The government's position paper on his sentencing, while referring to his extraordinary cooperation, said, "Headley similarly provided extensive detail about Ilyas Kashmiri and his network." When asked to elaborate on the kind of information that Headley provided about Kashmiri, Shapiro said it was classified and he could not share it. This correspondent had speculated in September, 2011 that it was possible that Headley's information, in fact, led to tracking down Kashmiri and killing him the drone strike. There was no confirmation of this forthcoming from any quarter.
It has baffled many why a man once so deeply immersed in an extreme version of Islam known as Salafism can change so radically as to seriously undermine its other adherents by exposing them. Salafi adherents treat the companions of the Prophet Mohammed and the two immediate generations of Muslims that followed as their role model. Headley said the Lashkar-e-Tayyiba (LeT) believes being a Salafi "is a prerequisite to jihad".
One plausible explanation could be what even Judge Harry Leinenweber zeroed in on. He pointed out how Headley had a history of being arrested and then finding his way out of it by cooperating with the authorities. He was referring to Headley's two arrests in the past in connection with narcotics smuggling and how he managed to come out of prison on fairly positive terms in exchange for cooperation.
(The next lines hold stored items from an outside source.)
- MnCo2Al3 [P4/mmm, No. 123], neutral Al_Mn center, supercell size: 24 atoms, reference: pure elements: hybrid DFT (HSE06) (remark: doubtful: it includes the strain energy of another functional's geometry) formation energy -0.08 eV
- Ag2In5 [I4/mmm, No. 139], Al_In center (site 2 of 3), substitution level 1/25: DFT (PBEsol) energy of substitution 0.20 eV
- Mg2ScCu [P4mm], neutral Cu vacancy, 32-atom cell: DFT (r2SCAN) DOS within ~0.4 eV of EF 0.599 states/eV per atom
- MoPt2Cu [P4/mmm]: EAM (force field) GH 47.29 GPa, isotropic Young's modulus in the Voigt–Reuss–Hill (VRH) scheme 131.3 GPa, elastic stiffness constant C11 297.1 GPa, elastic stiffness constant C12 122.3 GPa, elastic stiffness constant C13 179.5 GPa, elastic stiffness constant C33 207.4 GPa
- Hf6InSb [Pm-3, No. 200], Sn_Sb center, substitution level 1/4: vdW-DF2 energy of substitution 0.05 eV
- Au5InSn6 [P-3m1, No. 164], Sb_Sn center (site 3 of 3), substitution level 1/18: DFT (PBEsol) unit cell dimension a 4.284 Å, unit-cell parameter c 18.06 Å, mean dopant–neighbour distance over the 6 closest atoms 2.868 Å, lattice volume change on a per-atom basis 0.297 %
- calcium fluoride [Fm-3m, No. 225]: PBEsol+D3 V/N 13.2 Å^3/atom [experiment: volume = 13.59 Å³/atom (diffraction)]
- ε-indium monoselenide [P-6m2, No. 187]: r²SCAN0 calculated maximum bandgap in the neighbourhood of the Fermi energy 2.048 eV, calculated E_gap (HOMO-LUMO) 2.048 eV [experiment: band gap = 1.31 eV (4 K, near-band-edge photoluminescence peak)]
- Ba2CoB2O6(100) slab [C2/m, No. 12], 12.5 Å thick layer: PBEsol+U (remark: not the ground state; doubtful: it includes the strain energy of another functional's geometry) surface formation energy 0.82 J m-2
- In5GaP2As4 [P3m1, No. 156], neutral In_P center (next to 4 In), 36-atom supercell: DFT (r2SCAN) average outward breathing displacement of the defect's nearest neighbours 0.184 Å, largest displacement magnitude among host-lattice atoms 0.216 Å
- WCr(110) slab [Pm-3m, No. 221], 8.5 Å thick layer: hybrid DFT (HSE06) electron work function 4.91 eV
- La8AgCu2 [C2/m], (110) surface, 9.9 Å film: DFT (r2SCAN) DOS within ~0.2 eV of EF 1.158 states/eV per atom
- ordered In0.5Ga0.5S0.25Se0.75 [P3m1, No. 156], neutral V_Ga center (site 2 of 4), 48-atom supercell: HISS calculated maximum bandgap in the neighbourhood of the Fermi energy 0.726 eV, calculated E_gap (HOMO-LUMO) 0.000 eV
- orthorhombic indium monosulfide, Ir_In center, substitution level 1/16: DFT (r2SCAN) (remark: doubtful: it includes the strain energy of another functional's geometry) energy of substitution 1.70 eV
- dizirconium silicide [I4/mcm, No. 140], Al_Zr center, substitution level 1/16: optB88-vdW (remark: doubtful: it includes the strain energy of another functional's geometry) energy of substitution 1.26 eV
- Pd4Te [P-421c, No. 114]: DFT (r2SCAN) formation energy from the elements -0.20 eV per atom
- Ga4Al2NP5 [P3m1]: DFT (r2SCAN) calculated E_gap (HOMO-LUMO) 0.153 eV
- CaZn2Al2(100) slab [I4/mmm, No. 139], 6.1 Å thick layer: HISS calculated band gap Eg 0.00 eV
- Sr2Au4AlSn3 [P-4m2, No. 115], neutral V_Sr center, supercell size: 30 atoms, reference: pure elements: DFT (PBEsol) formation energy 3.38 eV
- ordered InTe0.5S0.5, P_S center in a sheet, substitution level 1/9: hybrid DFT (HSE06) calculated E_gap (HOMO-LUMO) 0.829 eV, total spin magnetic moment of the cell 1 μB, largest local magnetic moment (spin contribution) 0.445 μB
- W3B4 [Immm, No. 71]: MACE-MPA-0 (machine-learned potential) V/N 9.7 Å^3/atom
- Nb2Te [P4/nmm, No. 129], I_Te center, substitution level 1/8: rVV10 DOS within ~0.4 eV of EF 0.739 states/eV per atom
- Mn2Fe5 [P-1]: GAM (remark: doubtful: it includes the strain energy of another functional's geometry) formation energy from the elements 0.10 eV per atom
- MgLa3Al2 [P4/mmm], Zn substituting for Al, 1 in 8: DFT (r2SCAN) DOS within ~0.4 eV of EF 0.710 states/eV per atom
Computed values

| Formula | Symmetry | System | Theory | Remark | Surface energy [J/m2] |
|---|---|---|---|---|---|
| Cu2MgSiTe4 | I-42m, tetragonal | (001) face | DFT (r2SCAN) | - | 0.32 |
| Mn4SiTe2 | I4/mmm | (001) surface | r²SCAN+rVV10 | - | 0.16 |
| Ti4GaB6 | Pmmm, orthorhombic | (010) face | DFT (r2SCAN) | - | 1.78 |
| tau-MnAl | P4/mmm | (201) surface | DFT (r2SCAN) | - | 1.79 |
| Fe2Rh2H | Cmce | (110) surface | DFT (r2SCAN) | - | 2.03 |
| Mo3B | Cmcm, orthorhombic | (011) face | DFT (r2SCAN) | - | 3.03 |
| MgB12H9 | C2/m, monoclinic | (001) face | DFT (r2SCAN) | may be polar | 0.73 |
| Cs4(CN)Br3 | R3m, rhombohedral | (11-23) face | DFT (r2SCAN) | - | 0.15 |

Ga5As2Sb3 (R3m) by DFT-PBE => lattice constant a 4.274 Å, lattice constant c 52.22 Å, density 5.209 g/cm³, mean distance to the nearest neighbour 2.579 Å
K2NaCl3 (P-3m1) by HSE06@PBE => calculated smallest direct gap 6.444 eV
Fe3CoB4 (Pm), -2.4% uniaxial deformation along [010] by DFT-PBEsol => density of states within about 0.2 eV of the Fermi level 0.669 states/eV per atom, spin polarisation near the Fermi level -72.00 %, largest spin moment on one atom 1.235 μB, energy relative to the unstrained cell 3.845 meV/atom, uniaxial stress, positive in tension -7.029 GPa
LiF2H (R-3m), +2% biaxial strain in the (0001) plane, other dimensions held by SCAN => calculated band gap 8.93 eV
InGaAsSb (Pmm2) by DFT (LDA) (remark: doubtful: it includes the strain energy of another functional's geometry) => formation energy -0.12 eV/atom
HfGeSi2O8 (Imm2) by vdW-DF-cx => hole mass (harmonic mean over directions) 1.522 m_e
1T-molybdenum ditelluride by rev-vdW-DF2 => formation energy -0.08 eV/atom [experiment: MoTe2 (P21/m): formation enthalpy = -84 kJ/mol (powder, 298.15 K, quoted from O'Hare and Hope)]
Tl6VNbO8 (Amm2), (001)-plane biaxial strain: +0.8% by DFT-PBE => energy relative to the unstrained cell 0.184 meV/atom, mean in-plane stress, positive in tension 0.252 GPa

First-principles data

Q: What does r²SCAN give for CrAg5 in Cmmm, orthorhombic?
A: The density of states within about 0.2 eV of the Fermi level is 0.289 states/eV per atom, the spin polarisation near the Fermi level is -10.79 %, the shear modulus (Hill average) is 32.67 GPa, the Young's modulus (Hill average) is 88.30 GPa, the largest spin moment on one atom is 4.138 μB and the Poisson's ratio (Hill average) is 0.351.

Formula	Symmetry	Case	Functional	Remark	Result	expt.
Cu2Ba3Cs2Sb2S10	#12	phosphorus at the sulfur position, site 8j at 0.06 0.14 0.74	r2SCAN+rVV10 with HSE06 band edges	-	(+1/0) defect level above the top of the valence band 0.48 eV; (+1/0) defect level below the bottom of the conduction band 1.93 eV; (0/-1) defect level above the top of the valence band 1.40 eV; (0/-1) defect level below the bottom of the conduction band 1.01 eV; (-1/-2) defect level above the top of the valence band 1.56 eV; (-1/-2) defect level below the bottom of the conduction band 0.85 eV	-
Se2S	#5	excess electron self-trapped as a small polaron	r2SCAN+rVV10	-	E_ST 0.06 eV; trap level below the conduction band edge 0.71 eV; distortion energy E_dist 0.65 eV	-
Mn3Pd5	Cmmm	(110) surface, ending in half a plane of MnPd over Pd	r2SCAN meta-GGA	-	local magnetic moment of the topmost Mn atoms 4.26 μB	-
Sc6GeS4(001) surface	#63	a half layer of Sc termination above S and Sc	r2SCAN meta-GGA	-	work function φ 3.48 eV	-
4H-SiC	-	chlorine–carbon defect pair (Cl_C–C_i)	r2SCAN meta-GGA	Cl_C–C_i(-1) has rearranged away from the named sites	binding energy of the complex (energy cost of separating the pair) for Cl_C^0 + C_i^-1 -> (Cl_C-C_i)^-1 3.35 eV	-
Y2CuFeO6	P21/c	(10-1) surface, ending in 2 O over O	r2SCAN+U	-	local magnetic moment of the topmost Cu atoms 0.18 μB; local magnetic moment of the topmost Fe atoms 3.66 μB	-
Ca3Al2O6	I4/mmm	interstitial O, in the growth that favours it most	r2SCAN with HSE06 band edges	further charges may be stable	defect formation energy of the -1 charge state for E_F at the valence band edge 1.78 eV; defect formation energy of the -2 charge state for E_F at the valence band edge 2.68 eV	-
m-HfO2	-	carbon–fluorine defect pair (C_O–F_i)	PBE0	C_O–F_i(+3) can rearrange into a lower defect; C_O–F_i can rearrange into a lower defect	metastable (+3/+2) defect level above the top of the valence band 3.26 eV	-
wurtzite AlN	P63mc	C on N's site next to Mg on Al's site	HSE06 hybrid DFT	-	binding energy of the complex (energy cost of separating the pair) for Fermi level in the middle of the gap -0.69 eV; binding energy of the complex (energy cost of separating the pair) for Fermi level at the conduction band minimum -0.96 eV; binding energy of the complex (energy cost of separating the pair) for neutral defects 1.03 eV	-
calcium-ferrite-type Ga2CaO4(101) surface	-	O (out of GaO) termination above O, Ga (out of GaO) and Ca, from the bulk band edges	r2SCAN meta-GGA	-	IP 7.65 eV	-
AgKSe	#129	-	r2SCAN+rVV10	-	mean atomic volume 25.4 Å^3/atom	volume = 25.84 Å³/atom (diffraction)
SnNi2Tm2(100) surface	#127	Tm termination above Ni	r2SCAN meta-GGA	-	isotropic part of the surface stress tensor (positive for tension) 1.2 N/m	-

| compound | symmetry | system | method | remark | result | experiment |
|---|---|---|---|---|---|---|
| TiTe2 | #160 | - | r2SCAN+rVV10 | - | cell volume per atom 27.9 Å³ per atom | TiTe2 (P-3m1): volume = 26.76 Å³/atom (diffraction) |
| ScCaLiF6 | #174 | - | GGA-PBEsol | - | cell volume per atom 10.6 Å³ per atom | - |
| BaBiO2Br | I4mm | - | r2SCAN+D3(BJ) | - | cell volume per atom 22.3 Å³ per atom | - |
| CuC2As3 | #63 | - | HSE06+D3(BJ) | - | E_form 1.06 eV atom⁻¹ | - |
| ZrTa2GaC2 | P63mc | - | HISS | - | average DOS within approximately ±0.4 eV of the Fermi level 0.249 states/eV per atom | - |
| Zn5CdSTe4Se | #8 | - | HSE | - | theoretical band gap E_g 1.78 eV | - |
| Ge5S3Se2 | #166 | - | HSE | - | E_form -0.13 eV atom⁻¹ | - |
| AlGa2ScN4 | #115 | -1% (110) biaxial strain | r²SCAN | - | cell volume per atom 11.8 Å³ per atom | - |
| InGa2AlAs4 | Amm2 | -1% uniaxial strain along [100] | HSE | without LO-TO splitting | highest optical phonon frequency at Γ 358 cm-1 | - |
| Hg2Mg2S3Se | #160 | - | PET-OMat-S (machine-learned potential) | - | bulk modulus K 49 GPa | - |
| AlSe | #225 | - | GGA-PBEsol | without LO-TO splitting | highest optical phonon frequency at Γ 150 cm-1 | - |
| Ni2SiO4 | #227 | +1.6% (110) biaxial strain, out-of-plane dimension fixed | HSE | - | net spin moment 0.57 μB/atom | - |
Computed values

When RuInPb (Imma) is calculated with PBEsol (remark: doubtful: the cell and its end members may not have kept one structure), the excess enthalpy over a mechanical mixture of P4/mmm RuIn2 and P4/mmm RuPb2 is 22.88 meV atom⁻¹. We ran r2SCAN on PbIn3Ru2 (Fmmm) (remark: doubtful: the cell and its end members may not have kept one structure) and found that its excess enthalpy over a mechanical mixture of P4/mmm RuIn2 and P4/mmm RuPb2 is 16.07 meV atom⁻¹.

Simulation summary

At the PBE level, HfMn6Si6 [P6/mmm] shows an a-axis length of 4.963 Å and a c of 7.837 Å.
At the PET-OMat-S (machine-learned potential) level, K2HfMoO6 [P4/mmm] shows a volume per atom of 13.4 A^3/atom.
At the LDA+SOC level, LaScTe3 [P3m1] (on the lattice of LaAlTe3) shows an average electron effective mass of 2.40 m₀.
According to PBE+D3(BJ), HfTiCl8 [P2] has a volume per atom of 26.2 A^3/atom.
At the PBEsol level, CrZnSSe [Cm] (remark: not the ground state) shows a DOS near E_F (about ±0.4 eV) of 0.538 states/eV per atom and a largest atomic spin magnetic moment of 3.394 μB.
According to r²SCAN, MgCdZn2O4 [Pmm2] has an average electron effective mass of 0.22 m₀.
According to PET-OMat-S (machine-learned potential), Al2O3 [Pna21] (+2.4% equibiaxial strain in (010)) has a volume per atom of 9.5 A^3/atom. Experiment gives unstrained Al2O3 (Pna21) a volume of 9.03 Å³/atom (diffraction).
At the PBEsol level, LaScO3 [P3m1] shows a c44 of 72.85 GPa.
According to PBE+D3(BJ), WMoN2Br2 [P-6m2] (at a pressure of 5 GPa) has a volume per atom of 13.9 A^3/atom.
At the HSE06@PBE level, Mg5ZnO6 [Cmmm] (at a pressure of 5 GPa) shows a calculated E_g (direct) of 5.957 eV.
According to r²SCAN+rVV10, In2GaSeS3 [P3m1] (at a pressure of 3 GPa) has a calculated electronic band gap of 0.00 eV.
At the PBEsol level, PbSiS4 [I-4] shows a m_h* (harmonic average over directions) of 0.613 m₀, a shear modulus (VRH average) of 9.52 GPa, a VRH Young's modulus of 23.76 GPa, a c11 of 28.43 GPa and a c12 of 0.76 GPa.
At the PBE level, MnFePtNi5 [P4/mmm] (-3% equibiaxial strain in (100)) shows a DOS near E_F (about ±0.2 eV) of 0.802 states/eV per atom, a spin polarisation of the electronic states near the Fermi level of -29.52 % and a largest atomic spin magnetic moment of 3.177 μB.
At the bond-order (force field) level, Cd2SeTe [R3m] shows a volume per atom of 30.7 A^3/atom.
According to PBE, K3NbO8 [I-42m] has a lowest q = 0 optical phonon frequency ν_opt (minus sign if imaginary) of 28.77 1/cm, a ⟨ε_∞⟩ of 2.681, a directionally averaged long-wavelength refractive index of 1.637 and a double refraction (n_e − n_o) of -0.007.
At the HSEsol level, Ge5SSeTe3 [Cm] (+1% [010] uniaxial strain) shows a calculated E_g (direct) of 0.932 eV.
According to PBE, HfTiO4 [I-4m2] (+0.75% equibiaxial strain in (001)) has an ε_⊥ (normal to the (001) plane) of -0.956 %.
At the EAM (force field) level, Co3Al [P-3m1] (-2% uniaxial strain along [11-20]) shows an E_strained − E_unstrained of 0.830 meV per atom and a uniaxial stress (tension positive) of -1.530 GPa.
At the rSCAN level, MnP-type PtGe [Pnma] (+2.25% biaxial strain in the (001) plane) shows a DOS near E_F (about ±0.2 eV) of 0.229 states/eV per atom.
At the PBE level, Tl5RbCl5Br [Pmmm] (remark: doubtful) shows a m_h* (harmonic average over directions) of 0.510 m₀.
According to PBE+U, GdRhPdSi2 [P4/nmm] has a calculated E_g sampled on the k-grid (possibly larger than the full-zone gap, set to 0 when less than 0.1 eV) of 0.00 eV.
At the PBEsol level, SnS [Pnma] (-1.6% equibiaxial strain in (010)) shows an a-axis length of 10.96 Å, a cell length b of 4.030 Å, a c of 4.161 Å, a ρ_calc of 5.449 g/cm3, a ⟨d_NN⟩ of 2.613 Å and a shortest Sn–X distance (X in the first shell) of 2.613 Å. Measurements on SnS (Pnma) find a = 11.19, b = 3.98, c = 4.33 Å (295 K, synchrotron powder XRD, on the paper's own axes). Measurements on unstrained SnS (herzenbergite, Pnma) find a density of 5.197 g/cm³ (calculated from X-ray cell).
According to SevenNet-l3i5 (machine-learned potential), Co3Pd5Ni2 [P3m1] has a lowest q = 0 optical phonon frequency ν_opt (minus sign if imaginary) of 32.79 1/cm.
At the PBEsol level, InAlN2 [P3m1] ([0001] axis strained by +2%, remaining dimensions unchanged) shows a calculated electronic band gap of 0.68 eV. In experiments on Al0.5In0.5N (alloy, wurtzite, P63mc), the optical gap is 2.56 eV (film, sputtered on sapphire, degenerate n-type 10^20-10^21 cm-3, Burstein-Moss shifted).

This time around too, despite the enormity of his crimes, Headley did manage to compel the prosecution to take the death sentence as well as extradition to India off the table. So to that extent he did get his way but the judge steadfastly refused to bite the bait and offer him any serious downward departure in his sentence.
"Mr. Headley is a terrorist," the judge said, adding, "There is little question that life imprisonment would be an appropriate punishment for Headley's incredibly serious crimes but for the significant value provided by his immediate and extensive cooperation." In fact, Judge Leinenweber, in his prelude to the sentencing, seemed to imply that without the mitigating circumstances arising out of Hedaley's cooperation with the US government the death sentence would have been the easiest option.
In choosing to give him the top end of the reduced sentence requested by the government the judge showed that the he did not believe Headley was capable of a change of heart. "I don't have any faith in Mr. Headley when he says he is a changed person and believes in the American way of life. The sentence I impose, I'm hopeful it will keep Mr Headley under lock and key for the rest of his natural life," he said.
The judge was referring to a letter Headley wrote about three weeks ago where, while pleading for clemency, he had said he had had the time to reflect and had come to believe in the American way of life. He had also said he read the scriptures again and found that their content was misrepresented by those who recruited him.
The sentence provided a powerful denouement to one of the more unusual careers in global terrorism, of a man of obvious intelligence choosing relatively late in life to pursue jihadi objectives through unabashedly violent means. What began as childhood anger at his school being bombed during the 1971 India-Pakistan war eventually led Headley, once known as Daood Gilani, to be trained by the virulently anti-India terrorist group LeT. Between February, 2002 and December, 2003 Headley underwent a total of over eight months of LeT training on the merits of waging jihad, use of weapons and grenades, close combat tactics, survival skills and counter-surveillance.
He was instructed in by the LeT in late 2005 to conduct surveillance in India. As part of the mission he changed his name from Daood Gilani to David Coleman Headley in February, 2006 for the purposes of suspicion free travels to India. Between September, 2006 and July 2008, he visited India five times, each time to consolidate a detailed surveillance map of targets in Mumbai which were attacked by ten heavily armed terrorists on November 26, 2008.